I actually think we’re irreversibly past the threshold of Big Bad now, and global warming is only a part of the reason why. What’s happening with the oceanic food chain, in particular, strikes this non-scientist as if it’s only partially down to warming; certainly the environmental estrogens and the soil fertility issues have nothing directly to do with carbon emissions.
In fact, I don’t even think we’ll be in a position to do much to mitigate the damage. In this light, “sustainability” feels a little foolish and beside the point to me. (This is obviously a purely personal opinion and does not in the slightest reflect the point of view of my partners, collaborators, potential future employers, etc.)
Because I’d obviously rather this turned out not to be the case, I’ll still act as if I thought there’ll be some human civilization on the planet above the level of hunter-gatherer packs in a hundred years’ time. (Nurri and I are committed to printing The City in an ecologically-sensitive manner, for example.) But I won’t truly, way down deep where it counts, believe it. I just can’t lie to myself like that.
Sure. And agreed it’s wider than climate change, of course, folding in ‘mining’ as portrayed in ‘Collapse’, amongst many other things (again my choice of Australia covers many such bases, not just warming, sadly).

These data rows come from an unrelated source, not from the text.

Computed properties of ScZrIn (P63/mmc)

The starting structure is a calculated one from the Alexandria database (agm003605346).

r2SCAN: meta-GGA DFT (our DFT code), gave the structure
HSE06: hybrid DFT (our DFT code), relaxed for itself

Computing times, on virtual CPUs of a shared AMD EPYC server
Method | k-points | One run
r2SCAN (our DFT code) | 9×9×6 | 33 s on 1 CPU
r2SCAN (our DFT code, second run) | 9×9×6 | 26 s on 1 CPU
MS1 (VASP) | 9×9×6 | not given
HSE06 (our DFT code) | 7×7×5 | 34 s on 4 CPUs
One run is the wall time to compute the 6-atom cell from scratch, at fixed geometry with those k-points, plus any analysis of its bands, orbitals and charges, which differs between methods.

The plasma energy is the unscreened one, from the bands' slopes on the Fermi surface, which was sampled on a fine grid of its own, and not on the k-mesh. It is not the plasmon's energy, which is shifted by transitions between bands. Among metals that have been measured, Drude fits to optical data mostly come within 10% of such values for simple and noble metals. They are up to about 40% lower for transition metals and their compounds, and lower still for strongly correlated ones. The mean over directions is a root mean square, and can be far from the value in any one direction: here the values in the basal plane and along c differ by a factor of up to 1.8. The product ρλ of resistivity and mean free path follows from the Fermi surface alone, which was sampled on a fine grid of its own, and not on the k-mesh. It assumes one mean free path λ for all electrons, and gives neither ρ nor λ by itself. The smaller it is, the less resistivity a thin film's or wire's surfaces add. As a guide to real films it is rough: among metals that have been measured, fits to resistivity against thickness match it for some, and are larger for most, at times tenfold. The mean over directions is a harmonic one, and can be far from the value in any one direction: here the values in the basal plane and along c differ by a factor of up to 2.5. HSE06 tends to make a metal's bands too wide and its moments too large, so a GGA is often nearer to measurement.

The crystal is hexagonal (P63/mmc). Its primitive cell in POSCAR format:
ScZrIn
1.0
5.0369 0 0
-2.5184 4.3621 0
0 0 6.1568
Sc Zr In
2 2 2
Direct
0.3333 0.6667 0.25
0.6667 0.3333 0.75
0 0 0
0 0 0.5
0.3333 0.6667 0.75
0.6667 0.3333 0.25

Property | Method and value
Formation energy (eV/atom) | r2SCAN gives −0.400, HSE06 gives −0.363
Volume per atom (Å³) | r2SCAN gives 22.55, HSE06 gives 22.57
Drude plasma energy (mean over directions), in eV | r2SCAN gives 3.50
Resistivity times mean free path, ρλ (mean over directions), in 10⁻¹⁶ Ω m² | r2SCAN gives 11.7

It has no band gap in r2SCAN, and the states at the Fermi level are mainly Zr d and Sc d. It has none in HSE06 either.

At 0 K, PBEsol in our DFT code finds an imaginary vibration in a supercell of 48 atoms, which may only come from too few k-points.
Tetragonal Y2GaAlC from first principles

The starting structure is a calculated one from the Alexandria database (agm001644713).

Method
The geometry is from r2SCAN (our DFT code, 500 eV cutoff) under symmetry constraints. Values from the hybrid HSE06 (our DFT code), PBEsol (our DFT code) and the machine-learned potential PET-OMat-S follow a separate relaxation.

Computing times, on virtual CPUs of a shared AMD EPYC server
Method | k-points | One run
r2SCAN (our DFT code) | 8×8×10 | 37 s on 1 CPU
r2SCAN (VASP) | 8×8×10 | not given
PBEsol (our DFT code) | 8×8×10 | 21 s on 1 CPU
TPSS (VASP) | 8×8×10 | not given
HSE06 (our DFT code) | 7×7×8 | 40 s on 4 CPUs
PET-OMat-S | n/a | under 1 s on 1 CPU
One run is the wall time to compute the 5-atom cell from scratch, at fixed geometry with those k-points, plus any analysis of its bands, orbitals and charges, which differs between methods.

The formation energy's elemental references include diamond-cubic C. HSE06 tends to make a metal's bands too wide and its moments too large, so a GGA is often nearer to measurement. The density of states is a broadened average over interpolated bands, and can be 20% or more from the value at the Fermi level itself.

Structure
The crystal is tetragonal (P4/mmm). Its primitive cell in extended XYZ format, in Å:
5
Lattice="4.9703 0 0 0 4.9703 0 0 0 3.9022" pbc="T T T"
C 2.485 2.485 1.951
Al 2.485 2.485 0
Ga 0 0 0
Y 0 2.485 1.951
Y 2.485 0 1.951

Properties
Property | Method and value
Formation energy (eV/atom) | r2SCAN gives −0.578, HSE06 gives −0.547, PBEsol gives −0.490, PET-OMat-S gives −0.482
Volume per atom (Å³) | r2SCAN gives 19.28, HSE06 gives 19.19, PBEsol gives 18.78, PET-OMat-S gives 19.42
Bulk modulus (GPa) | HSE06 gives 97, PBEsol gives 98, PET-OMat-S gives 88
Density of states at E_F (states/eV per atom) | r2SCAN gives 0.23, HSE06 gives 0.18, PBEsol gives 0.25
Shear modulus (GPa) | HSE06 gives 73, PBEsol gives 70, PET-OMat-S gives 67
Debye temperature from elasticity (K) | HSE06 gives 471, PBEsol gives 461, PET-OMat-S gives 451

It has no band gap in r2SCAN. It has none in HSE06 either.

Stability
At 0 K, PBEsol finds no imaginary vibration at the zone centre, though PET-OMat-S finds it unstable, with imaginary vibration at the zone centre (down to 30i cm⁻¹).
Computed properties of NbRu5RhAl5 (I-4m2)

NbRu5RhAl5 was built from NbRu5NiAl5 (I-4m2; itself made from RuAl by substitution) by replacing Ni by Rh.

Method
The DFT code relaxed the cell in r2SCAN, with the DFT code's soft PAW datasets, plane waves to 500 eV, Gaussian smearing of 0.1 eV. A copy was also relaxed with the hybrid HSEsol+SOC, PBEsol and the machine-learned potential SevenNet-l3i5.

Computing times, on virtual CPUs of a shared AMD EPYC server
Method | k-points | One run
r2SCAN | 7×7×7 | 75 s on 1 CPU
PBEsol | 7×7×7 | 48 s on 1 CPU
r2SCAN+rVV10 | 7×7×7 | 2.1 min on 2 CPUs
HSEsol+SOC | 7×7×7 | 11 min on 16 CPUs
SevenNet-l3i5 | n/a | under 1 s on 1 CPU
One run is the wall time to compute the 12-atom cell from scratch, at fixed geometry with those k-points, plus any analysis of its bands, orbitals and charges, which differs between methods.

HSEsol+SOC tends to make a metal's bands too wide and its moments too large, so a GGA is often nearer to measurement. HSEsol is HSE06's screened hybrid on PBEsol in place of PBE. The density of states is a broadened average over interpolated bands, and can be 20% or more from the value at the Fermi level itself.

Structure
The crystal is tetragonal (I-4m2). Its primitive cell in fractional coordinates:
a, b, c = 4.263, 4.263, 9.519 Å; α, β, γ = 102.94°, 77.06°, 90°
Al 0 0 0
Al 0.6689 0.3311 0.6622
Al 0.8327 0.1673 0.3347
Al 0.1673 0.8327 0.6653
Al 0.3311 0.6689 0.3378
Rh 0.25 0.25 0.5
Nb 0.5 0.5 0
Ru 0.5859 0.9141 0.8281
Ru 0.0862 0.4138 0.8275
Ru 0.4138 0.0862 0.1725
Ru 0.75 0.75 0.5
Ru 0.9141 0.5859 0.1719

Properties
Property | r2SCAN | HSEsol+SOC | PBEsol | SevenNet-l3i5
Formation energy (eV/atom) | −0.825 | n/a | −0.731 | −0.743
Volume per atom (Å³) | 13.68 | 13.28 | 13.55 | 14.10
Bulk modulus (GPa) | 227 | n/a | 227 | 207
Density of states within 0.4 eV of E_F (states/eV per atom) | 0.48 | 0.32 | 0.51 | n/a
Shear modulus (GPa) | 122 | n/a | 117 | 71
Debye temperature from elasticity (K) | 527 | n/a | 516 | 407

It has no band gap in r2SCAN, and the states at the Fermi level are mainly Ru d. It has none in HSEsol+SOC either.

Stability
At 0 K, PBEsol finds no imaginary vibration at the zone centre.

And I also wouldn’t rule out us needing the kind of bold and slightly insane moves suggested by the likes of David Keith, and the ‘injecting huge cloud of ash into the atmosphere to deflect the sun’ school of self-preservation. But I also don’t think things are irreversible, as you say. That may be just my naive optimism – yet I don’t think so. (Either way, as you well know, it’s essentially impossible to argue with a pessimistic viewpoint as just espoused. I can’t *prove* it wrong, and I wouldn’t take any great delight in doing so even if I could!)
I think the point is actually to behave in the right way now, irrespective of whether there’ll be some human civilisation on the planet in a hundred years’ time. They shouldn’t have to be related.
I say this as I’m more interested in building The City and reinforcing the civil or civic above all i.e. reinforce density rather than sprawl, mass transit rather than private, urban rather than rural, and so on. Because they all play to a more fundamental civic value. If that happens to be sustainable as a side-effect – which it should – then good. And if that works, alongside bold scientific, financial and political experimentation, in building, industry and other things, then good too. I’m certainly not advocating the sustainability that involves eating mung beans and wearing the same jumper all year. Equally, I know that advocating little glowing boxes that tell you your real-time energy consumption is really not the battle to be fighting in the long run, believe me. I’m interested in what we can really work out in terms of that meaningful civic relationship between an individual and their environment, their environment being the city.
Well, and in that we agree 1000%.
I’ll confess that my motivation, in the end, is mostly selfish: density rather than sprawl, mass transit rather than private, urban rather than rural and participation rather than spectation, because these choices lead to a far more vivid life. More glamorous, in the perverse way that I construct glamor, “greater” somehow. Simply more fun.